## About this exercise:
From the Python-Dev message about the performance of opcodes, list every gcc version number it mentions, giving each one once.

[Source text]

[Python-Dev] Re: Who cares about the performance of these opcodes?

Andrew MacIntyre andymac at bullseye.apana.org.au
Tue Mar 9 17:07:04 EST 2004


On Tue, 9 Mar 2004, A.M. Kuchling wrote:

> For a planned PyCon lightning talk, I'm benchmarking various combinations
> of optimizer options.
> One interesting result: CVS Python gets 25997 pystones on my machine when
> compiled with
> -O3 (the default), but 26707 when compiled with gcc's -Os flag.  -Os
> optimizes for size,
> running the subset of the -O2 optimizations that don't increase code size.

In my own experiments along these lines, I found that the best results
with various versions of gcc (2.8.1, 2.95.2, 3.2.1 on OS/2; 2.95.4, 3.2.3,
3.3.2 on FreeBSD) was to compile ceval.c with -Os (-O2 on 2.8.1, which
doesn't have -Os) and the rest of Python with -O3.

[/Source text]
[Listed records]

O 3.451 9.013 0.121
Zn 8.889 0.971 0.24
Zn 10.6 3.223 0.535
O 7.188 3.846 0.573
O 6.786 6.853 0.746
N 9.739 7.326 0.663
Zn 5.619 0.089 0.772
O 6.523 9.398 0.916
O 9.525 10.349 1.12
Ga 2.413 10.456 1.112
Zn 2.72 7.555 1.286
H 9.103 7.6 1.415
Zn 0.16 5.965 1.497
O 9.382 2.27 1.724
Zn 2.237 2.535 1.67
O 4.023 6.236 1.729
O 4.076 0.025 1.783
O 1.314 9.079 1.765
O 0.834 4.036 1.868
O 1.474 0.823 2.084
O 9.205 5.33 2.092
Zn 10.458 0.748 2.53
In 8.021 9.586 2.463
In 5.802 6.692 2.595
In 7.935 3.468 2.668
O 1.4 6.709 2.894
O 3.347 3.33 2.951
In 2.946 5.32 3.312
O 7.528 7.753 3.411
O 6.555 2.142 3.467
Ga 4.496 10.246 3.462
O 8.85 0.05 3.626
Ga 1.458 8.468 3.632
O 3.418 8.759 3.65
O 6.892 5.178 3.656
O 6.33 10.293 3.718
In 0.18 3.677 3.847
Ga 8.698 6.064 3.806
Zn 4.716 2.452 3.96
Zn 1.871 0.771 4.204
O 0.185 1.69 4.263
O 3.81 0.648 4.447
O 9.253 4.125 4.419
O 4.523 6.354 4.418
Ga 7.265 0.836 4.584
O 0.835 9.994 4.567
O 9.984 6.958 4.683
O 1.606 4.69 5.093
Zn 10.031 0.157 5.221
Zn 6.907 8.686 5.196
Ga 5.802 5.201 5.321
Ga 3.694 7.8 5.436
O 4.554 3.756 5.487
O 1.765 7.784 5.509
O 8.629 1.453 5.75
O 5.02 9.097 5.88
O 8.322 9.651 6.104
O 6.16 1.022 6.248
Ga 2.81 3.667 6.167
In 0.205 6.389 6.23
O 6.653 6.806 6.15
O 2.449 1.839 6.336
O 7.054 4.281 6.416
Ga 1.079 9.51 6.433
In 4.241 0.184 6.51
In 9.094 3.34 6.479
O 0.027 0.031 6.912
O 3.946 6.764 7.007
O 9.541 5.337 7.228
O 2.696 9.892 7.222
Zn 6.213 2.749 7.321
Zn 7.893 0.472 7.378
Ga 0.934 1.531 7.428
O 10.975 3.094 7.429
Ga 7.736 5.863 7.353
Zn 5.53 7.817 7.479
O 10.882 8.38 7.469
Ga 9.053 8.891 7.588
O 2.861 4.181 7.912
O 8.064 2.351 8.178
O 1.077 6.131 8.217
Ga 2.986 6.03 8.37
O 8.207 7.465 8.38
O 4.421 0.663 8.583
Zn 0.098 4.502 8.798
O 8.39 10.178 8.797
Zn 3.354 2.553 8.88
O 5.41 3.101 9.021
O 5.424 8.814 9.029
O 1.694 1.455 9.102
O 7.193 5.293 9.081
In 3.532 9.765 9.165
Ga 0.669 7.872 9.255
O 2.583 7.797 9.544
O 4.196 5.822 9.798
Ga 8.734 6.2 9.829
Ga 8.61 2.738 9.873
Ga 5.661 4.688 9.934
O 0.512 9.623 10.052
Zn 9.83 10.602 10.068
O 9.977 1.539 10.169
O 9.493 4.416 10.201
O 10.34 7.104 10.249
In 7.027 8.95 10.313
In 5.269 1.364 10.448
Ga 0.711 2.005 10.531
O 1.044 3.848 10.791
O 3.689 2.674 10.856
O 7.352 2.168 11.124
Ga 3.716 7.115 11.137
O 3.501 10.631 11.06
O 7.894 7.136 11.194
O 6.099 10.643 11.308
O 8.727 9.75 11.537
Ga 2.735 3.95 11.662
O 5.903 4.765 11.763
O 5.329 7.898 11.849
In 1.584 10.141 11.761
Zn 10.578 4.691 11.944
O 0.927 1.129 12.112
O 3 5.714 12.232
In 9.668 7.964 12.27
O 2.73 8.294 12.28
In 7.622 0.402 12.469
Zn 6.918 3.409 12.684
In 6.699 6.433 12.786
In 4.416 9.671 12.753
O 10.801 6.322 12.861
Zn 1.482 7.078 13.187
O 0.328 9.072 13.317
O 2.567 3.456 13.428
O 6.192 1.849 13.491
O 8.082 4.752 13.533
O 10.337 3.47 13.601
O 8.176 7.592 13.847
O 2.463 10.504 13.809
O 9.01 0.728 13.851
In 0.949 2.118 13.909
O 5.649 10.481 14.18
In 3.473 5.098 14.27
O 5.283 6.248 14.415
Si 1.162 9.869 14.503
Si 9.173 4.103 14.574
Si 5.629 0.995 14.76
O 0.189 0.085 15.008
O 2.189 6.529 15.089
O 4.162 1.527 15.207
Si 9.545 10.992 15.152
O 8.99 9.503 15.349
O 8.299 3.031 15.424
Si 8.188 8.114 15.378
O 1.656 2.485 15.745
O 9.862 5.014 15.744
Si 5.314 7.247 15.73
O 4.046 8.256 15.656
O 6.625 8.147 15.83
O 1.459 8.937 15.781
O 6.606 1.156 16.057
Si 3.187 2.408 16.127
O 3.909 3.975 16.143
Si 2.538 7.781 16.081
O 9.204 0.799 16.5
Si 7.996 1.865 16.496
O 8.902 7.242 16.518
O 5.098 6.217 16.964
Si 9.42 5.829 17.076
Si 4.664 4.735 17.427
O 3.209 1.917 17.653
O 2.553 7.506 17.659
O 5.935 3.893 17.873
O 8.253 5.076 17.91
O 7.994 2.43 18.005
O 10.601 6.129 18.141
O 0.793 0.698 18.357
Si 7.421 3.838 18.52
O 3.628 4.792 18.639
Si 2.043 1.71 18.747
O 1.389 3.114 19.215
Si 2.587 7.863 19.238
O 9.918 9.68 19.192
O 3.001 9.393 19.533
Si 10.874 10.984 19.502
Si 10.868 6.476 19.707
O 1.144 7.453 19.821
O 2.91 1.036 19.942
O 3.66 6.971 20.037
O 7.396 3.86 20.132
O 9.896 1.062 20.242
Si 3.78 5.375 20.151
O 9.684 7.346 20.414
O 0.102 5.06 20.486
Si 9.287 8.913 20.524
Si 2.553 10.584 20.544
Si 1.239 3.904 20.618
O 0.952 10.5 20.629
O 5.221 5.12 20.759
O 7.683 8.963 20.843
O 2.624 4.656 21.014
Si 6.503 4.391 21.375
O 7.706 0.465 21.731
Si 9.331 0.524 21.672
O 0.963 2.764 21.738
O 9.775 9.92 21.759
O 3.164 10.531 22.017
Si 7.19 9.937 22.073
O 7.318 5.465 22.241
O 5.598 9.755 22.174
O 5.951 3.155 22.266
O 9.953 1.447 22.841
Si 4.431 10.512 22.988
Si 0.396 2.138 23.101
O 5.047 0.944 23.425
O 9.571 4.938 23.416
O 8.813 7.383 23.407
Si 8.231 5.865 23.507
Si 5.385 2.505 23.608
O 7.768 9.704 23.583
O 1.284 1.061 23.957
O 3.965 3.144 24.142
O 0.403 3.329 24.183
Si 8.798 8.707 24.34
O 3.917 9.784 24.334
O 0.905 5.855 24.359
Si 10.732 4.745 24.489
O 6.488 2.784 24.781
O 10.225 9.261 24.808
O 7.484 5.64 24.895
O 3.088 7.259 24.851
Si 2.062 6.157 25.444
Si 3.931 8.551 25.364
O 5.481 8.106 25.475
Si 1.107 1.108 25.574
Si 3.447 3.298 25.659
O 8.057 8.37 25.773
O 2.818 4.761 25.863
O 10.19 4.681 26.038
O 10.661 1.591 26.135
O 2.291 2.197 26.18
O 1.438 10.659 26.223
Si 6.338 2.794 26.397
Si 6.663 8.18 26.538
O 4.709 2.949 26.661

[/Listed records]
[Listed records]

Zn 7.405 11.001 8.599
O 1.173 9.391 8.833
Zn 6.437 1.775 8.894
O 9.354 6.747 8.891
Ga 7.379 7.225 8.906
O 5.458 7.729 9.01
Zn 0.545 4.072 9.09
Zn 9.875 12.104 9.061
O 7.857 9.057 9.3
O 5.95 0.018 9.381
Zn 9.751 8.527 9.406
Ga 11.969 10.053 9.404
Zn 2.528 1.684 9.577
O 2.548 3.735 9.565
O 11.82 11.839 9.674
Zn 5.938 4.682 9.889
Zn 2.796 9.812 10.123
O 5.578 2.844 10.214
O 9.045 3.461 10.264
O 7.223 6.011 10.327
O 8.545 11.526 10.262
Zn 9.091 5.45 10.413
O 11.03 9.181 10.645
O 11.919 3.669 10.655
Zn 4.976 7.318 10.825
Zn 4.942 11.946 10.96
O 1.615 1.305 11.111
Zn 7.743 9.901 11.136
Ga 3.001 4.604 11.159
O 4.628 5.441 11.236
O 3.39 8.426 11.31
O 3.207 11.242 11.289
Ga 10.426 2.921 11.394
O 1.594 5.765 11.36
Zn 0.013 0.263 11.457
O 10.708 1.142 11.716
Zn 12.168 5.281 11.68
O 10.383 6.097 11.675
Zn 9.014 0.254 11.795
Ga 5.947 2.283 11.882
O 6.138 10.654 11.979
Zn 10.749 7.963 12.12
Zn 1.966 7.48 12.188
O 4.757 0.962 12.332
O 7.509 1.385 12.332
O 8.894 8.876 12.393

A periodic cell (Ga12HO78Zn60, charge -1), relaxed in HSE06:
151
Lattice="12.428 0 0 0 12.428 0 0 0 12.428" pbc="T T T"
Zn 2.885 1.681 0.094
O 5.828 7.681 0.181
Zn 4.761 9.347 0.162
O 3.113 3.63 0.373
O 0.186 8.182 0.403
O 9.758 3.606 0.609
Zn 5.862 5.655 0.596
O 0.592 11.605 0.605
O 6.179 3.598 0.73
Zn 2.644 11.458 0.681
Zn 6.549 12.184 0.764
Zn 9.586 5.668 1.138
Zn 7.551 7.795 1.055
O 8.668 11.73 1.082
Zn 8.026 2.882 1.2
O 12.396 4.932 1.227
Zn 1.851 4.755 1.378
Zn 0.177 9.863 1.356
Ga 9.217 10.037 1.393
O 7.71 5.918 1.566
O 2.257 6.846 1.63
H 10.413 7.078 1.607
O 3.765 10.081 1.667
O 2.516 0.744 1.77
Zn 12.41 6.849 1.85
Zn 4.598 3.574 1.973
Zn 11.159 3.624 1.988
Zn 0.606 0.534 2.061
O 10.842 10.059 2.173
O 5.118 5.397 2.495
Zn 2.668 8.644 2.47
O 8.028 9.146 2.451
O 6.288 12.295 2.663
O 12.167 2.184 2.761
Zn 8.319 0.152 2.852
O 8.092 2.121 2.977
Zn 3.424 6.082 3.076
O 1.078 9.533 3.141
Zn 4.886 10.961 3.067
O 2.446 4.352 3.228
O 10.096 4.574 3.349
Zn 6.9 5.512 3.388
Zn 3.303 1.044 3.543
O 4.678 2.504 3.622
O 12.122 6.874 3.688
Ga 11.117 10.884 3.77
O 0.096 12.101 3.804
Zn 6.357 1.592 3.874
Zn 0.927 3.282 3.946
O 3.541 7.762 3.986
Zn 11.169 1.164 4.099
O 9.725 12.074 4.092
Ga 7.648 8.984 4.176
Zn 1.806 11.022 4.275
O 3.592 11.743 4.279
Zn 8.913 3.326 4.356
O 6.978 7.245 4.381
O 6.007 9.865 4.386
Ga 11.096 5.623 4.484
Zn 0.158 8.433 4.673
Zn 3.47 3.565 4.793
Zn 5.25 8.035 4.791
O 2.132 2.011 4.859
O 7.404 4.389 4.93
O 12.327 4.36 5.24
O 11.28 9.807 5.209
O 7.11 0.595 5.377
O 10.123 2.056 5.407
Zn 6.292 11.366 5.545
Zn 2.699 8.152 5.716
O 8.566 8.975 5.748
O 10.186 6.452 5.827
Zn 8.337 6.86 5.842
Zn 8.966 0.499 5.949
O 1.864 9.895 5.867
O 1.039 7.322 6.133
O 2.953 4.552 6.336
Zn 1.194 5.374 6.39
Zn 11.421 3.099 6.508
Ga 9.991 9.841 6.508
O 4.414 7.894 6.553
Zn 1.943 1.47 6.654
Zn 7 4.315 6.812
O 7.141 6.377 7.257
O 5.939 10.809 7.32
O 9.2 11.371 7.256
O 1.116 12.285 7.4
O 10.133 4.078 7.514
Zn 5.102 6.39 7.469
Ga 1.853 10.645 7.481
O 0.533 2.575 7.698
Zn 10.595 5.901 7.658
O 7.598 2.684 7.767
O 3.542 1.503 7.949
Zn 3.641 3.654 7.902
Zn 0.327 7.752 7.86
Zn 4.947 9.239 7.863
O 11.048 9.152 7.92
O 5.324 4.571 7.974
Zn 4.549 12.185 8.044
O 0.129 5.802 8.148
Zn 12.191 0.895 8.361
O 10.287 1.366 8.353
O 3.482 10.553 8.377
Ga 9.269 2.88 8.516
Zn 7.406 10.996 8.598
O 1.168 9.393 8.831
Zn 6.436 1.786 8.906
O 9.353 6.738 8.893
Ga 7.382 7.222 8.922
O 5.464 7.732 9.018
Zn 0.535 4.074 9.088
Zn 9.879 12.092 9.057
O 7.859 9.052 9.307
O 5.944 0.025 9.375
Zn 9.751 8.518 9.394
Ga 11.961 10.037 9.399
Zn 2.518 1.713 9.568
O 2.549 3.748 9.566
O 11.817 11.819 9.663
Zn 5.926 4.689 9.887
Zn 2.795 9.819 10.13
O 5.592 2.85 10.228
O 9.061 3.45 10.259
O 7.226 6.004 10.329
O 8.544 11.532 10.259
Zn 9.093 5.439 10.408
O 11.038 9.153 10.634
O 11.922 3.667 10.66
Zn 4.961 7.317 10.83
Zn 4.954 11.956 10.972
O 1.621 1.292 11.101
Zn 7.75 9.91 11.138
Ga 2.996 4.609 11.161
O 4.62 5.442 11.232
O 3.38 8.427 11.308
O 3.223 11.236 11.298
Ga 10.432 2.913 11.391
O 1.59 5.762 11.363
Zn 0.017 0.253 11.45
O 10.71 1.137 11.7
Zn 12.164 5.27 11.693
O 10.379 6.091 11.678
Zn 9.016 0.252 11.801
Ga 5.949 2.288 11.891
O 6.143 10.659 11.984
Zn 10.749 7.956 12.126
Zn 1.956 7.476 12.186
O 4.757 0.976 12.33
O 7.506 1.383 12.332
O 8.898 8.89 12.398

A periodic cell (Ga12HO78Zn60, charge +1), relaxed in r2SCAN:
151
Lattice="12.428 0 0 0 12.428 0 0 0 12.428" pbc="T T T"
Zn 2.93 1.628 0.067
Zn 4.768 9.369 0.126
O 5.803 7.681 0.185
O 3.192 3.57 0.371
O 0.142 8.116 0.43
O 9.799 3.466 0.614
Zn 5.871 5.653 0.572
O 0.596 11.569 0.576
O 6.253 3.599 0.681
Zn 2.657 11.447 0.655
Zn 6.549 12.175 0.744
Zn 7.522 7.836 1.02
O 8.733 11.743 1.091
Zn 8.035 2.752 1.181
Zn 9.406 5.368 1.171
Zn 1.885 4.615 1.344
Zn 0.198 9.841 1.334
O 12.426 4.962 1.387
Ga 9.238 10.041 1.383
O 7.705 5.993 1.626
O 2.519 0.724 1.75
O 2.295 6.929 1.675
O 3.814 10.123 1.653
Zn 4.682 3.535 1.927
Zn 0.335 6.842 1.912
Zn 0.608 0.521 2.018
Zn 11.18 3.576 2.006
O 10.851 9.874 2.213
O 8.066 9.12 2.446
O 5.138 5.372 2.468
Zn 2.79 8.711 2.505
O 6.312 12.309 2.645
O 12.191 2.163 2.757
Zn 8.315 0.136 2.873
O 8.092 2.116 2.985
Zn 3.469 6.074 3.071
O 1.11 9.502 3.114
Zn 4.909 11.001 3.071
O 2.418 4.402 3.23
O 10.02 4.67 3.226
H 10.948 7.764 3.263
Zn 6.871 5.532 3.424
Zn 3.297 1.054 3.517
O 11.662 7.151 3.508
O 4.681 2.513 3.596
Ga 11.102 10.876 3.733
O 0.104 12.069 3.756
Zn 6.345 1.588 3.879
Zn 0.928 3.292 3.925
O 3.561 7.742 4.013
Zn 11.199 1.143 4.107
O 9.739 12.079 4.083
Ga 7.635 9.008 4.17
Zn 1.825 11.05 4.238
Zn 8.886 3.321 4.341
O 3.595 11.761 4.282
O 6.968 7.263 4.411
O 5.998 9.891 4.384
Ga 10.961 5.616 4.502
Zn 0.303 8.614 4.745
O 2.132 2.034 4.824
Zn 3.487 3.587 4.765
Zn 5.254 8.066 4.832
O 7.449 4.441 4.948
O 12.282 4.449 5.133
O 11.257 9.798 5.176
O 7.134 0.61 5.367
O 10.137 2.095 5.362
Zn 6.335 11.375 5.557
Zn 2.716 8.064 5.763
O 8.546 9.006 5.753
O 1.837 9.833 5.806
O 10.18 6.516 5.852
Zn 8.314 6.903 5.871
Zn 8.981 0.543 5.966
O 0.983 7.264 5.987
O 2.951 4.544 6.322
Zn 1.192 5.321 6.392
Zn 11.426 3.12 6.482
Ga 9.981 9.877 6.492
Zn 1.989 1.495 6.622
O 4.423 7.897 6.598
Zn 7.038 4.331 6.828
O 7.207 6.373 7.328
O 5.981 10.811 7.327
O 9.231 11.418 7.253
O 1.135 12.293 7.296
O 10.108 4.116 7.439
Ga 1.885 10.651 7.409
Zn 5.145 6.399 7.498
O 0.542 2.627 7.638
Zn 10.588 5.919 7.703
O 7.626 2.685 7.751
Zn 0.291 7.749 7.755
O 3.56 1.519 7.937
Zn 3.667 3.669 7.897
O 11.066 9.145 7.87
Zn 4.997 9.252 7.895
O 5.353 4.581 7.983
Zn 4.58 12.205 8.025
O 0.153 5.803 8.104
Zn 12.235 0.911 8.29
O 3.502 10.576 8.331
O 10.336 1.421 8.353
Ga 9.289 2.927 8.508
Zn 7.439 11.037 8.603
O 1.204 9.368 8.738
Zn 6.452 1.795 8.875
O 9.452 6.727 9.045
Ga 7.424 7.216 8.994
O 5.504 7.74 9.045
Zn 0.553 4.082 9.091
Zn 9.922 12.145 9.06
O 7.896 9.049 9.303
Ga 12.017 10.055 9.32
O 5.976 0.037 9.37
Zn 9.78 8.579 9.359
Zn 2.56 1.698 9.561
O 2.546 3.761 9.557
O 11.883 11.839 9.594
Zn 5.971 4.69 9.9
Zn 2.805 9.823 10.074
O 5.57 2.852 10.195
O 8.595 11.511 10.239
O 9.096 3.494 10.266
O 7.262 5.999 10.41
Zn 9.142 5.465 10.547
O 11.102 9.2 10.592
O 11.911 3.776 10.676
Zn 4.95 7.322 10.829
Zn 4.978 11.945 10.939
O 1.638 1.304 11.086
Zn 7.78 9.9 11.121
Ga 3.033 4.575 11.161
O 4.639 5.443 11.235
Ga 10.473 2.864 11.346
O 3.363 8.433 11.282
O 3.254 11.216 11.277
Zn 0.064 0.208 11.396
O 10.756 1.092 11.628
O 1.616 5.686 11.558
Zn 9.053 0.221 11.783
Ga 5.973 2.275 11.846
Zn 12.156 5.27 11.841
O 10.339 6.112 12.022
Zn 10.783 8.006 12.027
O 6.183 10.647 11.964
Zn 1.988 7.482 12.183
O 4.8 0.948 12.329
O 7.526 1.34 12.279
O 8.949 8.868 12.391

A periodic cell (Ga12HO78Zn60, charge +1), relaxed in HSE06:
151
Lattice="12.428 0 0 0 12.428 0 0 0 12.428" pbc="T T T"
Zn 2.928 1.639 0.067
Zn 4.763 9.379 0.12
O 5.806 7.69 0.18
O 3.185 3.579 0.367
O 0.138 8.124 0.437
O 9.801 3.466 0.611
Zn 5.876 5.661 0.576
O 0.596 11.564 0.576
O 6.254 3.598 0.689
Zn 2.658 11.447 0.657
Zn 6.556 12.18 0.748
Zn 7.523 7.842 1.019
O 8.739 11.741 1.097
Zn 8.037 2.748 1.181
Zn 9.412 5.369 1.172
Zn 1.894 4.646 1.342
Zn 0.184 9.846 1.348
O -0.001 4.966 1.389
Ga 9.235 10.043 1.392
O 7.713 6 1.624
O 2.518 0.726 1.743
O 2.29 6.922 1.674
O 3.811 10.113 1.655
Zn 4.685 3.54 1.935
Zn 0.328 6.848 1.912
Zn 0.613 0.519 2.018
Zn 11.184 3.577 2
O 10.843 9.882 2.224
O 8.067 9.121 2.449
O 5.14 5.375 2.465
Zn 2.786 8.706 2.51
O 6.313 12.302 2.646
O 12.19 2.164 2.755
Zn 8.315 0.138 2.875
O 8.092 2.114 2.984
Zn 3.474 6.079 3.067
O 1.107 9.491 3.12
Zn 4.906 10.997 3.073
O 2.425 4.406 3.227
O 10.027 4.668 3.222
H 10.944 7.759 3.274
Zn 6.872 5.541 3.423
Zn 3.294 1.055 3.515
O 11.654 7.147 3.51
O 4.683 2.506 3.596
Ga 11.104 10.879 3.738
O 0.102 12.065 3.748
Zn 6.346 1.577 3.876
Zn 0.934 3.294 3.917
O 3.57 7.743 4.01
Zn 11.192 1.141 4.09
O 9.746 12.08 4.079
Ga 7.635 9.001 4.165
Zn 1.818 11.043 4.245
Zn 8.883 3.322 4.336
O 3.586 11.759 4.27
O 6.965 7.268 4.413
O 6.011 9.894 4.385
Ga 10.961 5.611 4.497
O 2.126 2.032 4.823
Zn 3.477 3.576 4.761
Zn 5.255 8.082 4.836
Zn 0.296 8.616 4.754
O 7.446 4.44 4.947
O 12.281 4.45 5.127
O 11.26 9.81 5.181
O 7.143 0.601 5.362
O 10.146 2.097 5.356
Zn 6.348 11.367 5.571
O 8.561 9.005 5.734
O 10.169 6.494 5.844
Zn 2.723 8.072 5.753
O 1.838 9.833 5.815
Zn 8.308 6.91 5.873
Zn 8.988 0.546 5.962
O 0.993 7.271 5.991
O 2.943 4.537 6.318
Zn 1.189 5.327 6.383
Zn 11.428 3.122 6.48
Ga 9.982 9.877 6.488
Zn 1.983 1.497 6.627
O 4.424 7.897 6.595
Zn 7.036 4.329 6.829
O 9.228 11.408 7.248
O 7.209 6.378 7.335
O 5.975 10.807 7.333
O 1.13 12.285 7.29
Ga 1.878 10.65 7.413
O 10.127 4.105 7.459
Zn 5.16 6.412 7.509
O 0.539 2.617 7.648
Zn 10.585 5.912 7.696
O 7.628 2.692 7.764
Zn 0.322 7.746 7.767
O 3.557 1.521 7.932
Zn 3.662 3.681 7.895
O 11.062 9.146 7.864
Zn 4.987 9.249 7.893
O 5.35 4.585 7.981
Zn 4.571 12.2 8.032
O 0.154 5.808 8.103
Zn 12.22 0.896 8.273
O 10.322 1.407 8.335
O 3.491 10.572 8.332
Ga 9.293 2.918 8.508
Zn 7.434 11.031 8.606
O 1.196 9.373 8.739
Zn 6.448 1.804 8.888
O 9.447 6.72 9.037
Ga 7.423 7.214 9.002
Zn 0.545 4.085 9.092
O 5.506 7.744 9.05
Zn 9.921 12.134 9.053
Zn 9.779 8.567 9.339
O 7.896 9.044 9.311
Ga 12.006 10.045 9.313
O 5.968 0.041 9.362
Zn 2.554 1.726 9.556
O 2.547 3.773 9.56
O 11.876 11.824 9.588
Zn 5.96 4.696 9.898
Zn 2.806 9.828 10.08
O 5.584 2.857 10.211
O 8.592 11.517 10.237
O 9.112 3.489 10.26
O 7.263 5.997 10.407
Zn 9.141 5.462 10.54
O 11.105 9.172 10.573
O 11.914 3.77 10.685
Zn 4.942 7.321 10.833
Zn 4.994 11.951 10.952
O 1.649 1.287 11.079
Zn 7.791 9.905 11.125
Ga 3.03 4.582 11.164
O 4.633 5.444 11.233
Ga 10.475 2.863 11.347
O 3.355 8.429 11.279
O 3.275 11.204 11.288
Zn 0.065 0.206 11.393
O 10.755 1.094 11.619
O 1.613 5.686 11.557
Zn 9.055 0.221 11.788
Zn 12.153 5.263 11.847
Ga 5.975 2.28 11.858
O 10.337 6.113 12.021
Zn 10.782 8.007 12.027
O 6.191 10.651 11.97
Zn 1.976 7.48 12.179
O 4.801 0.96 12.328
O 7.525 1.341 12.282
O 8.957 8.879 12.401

[/Listed records]

## Reply:
- 2.8.1
- 2.95.2
- 3.2.1
- 2.95.4
- 3.2.3
- 3.3.2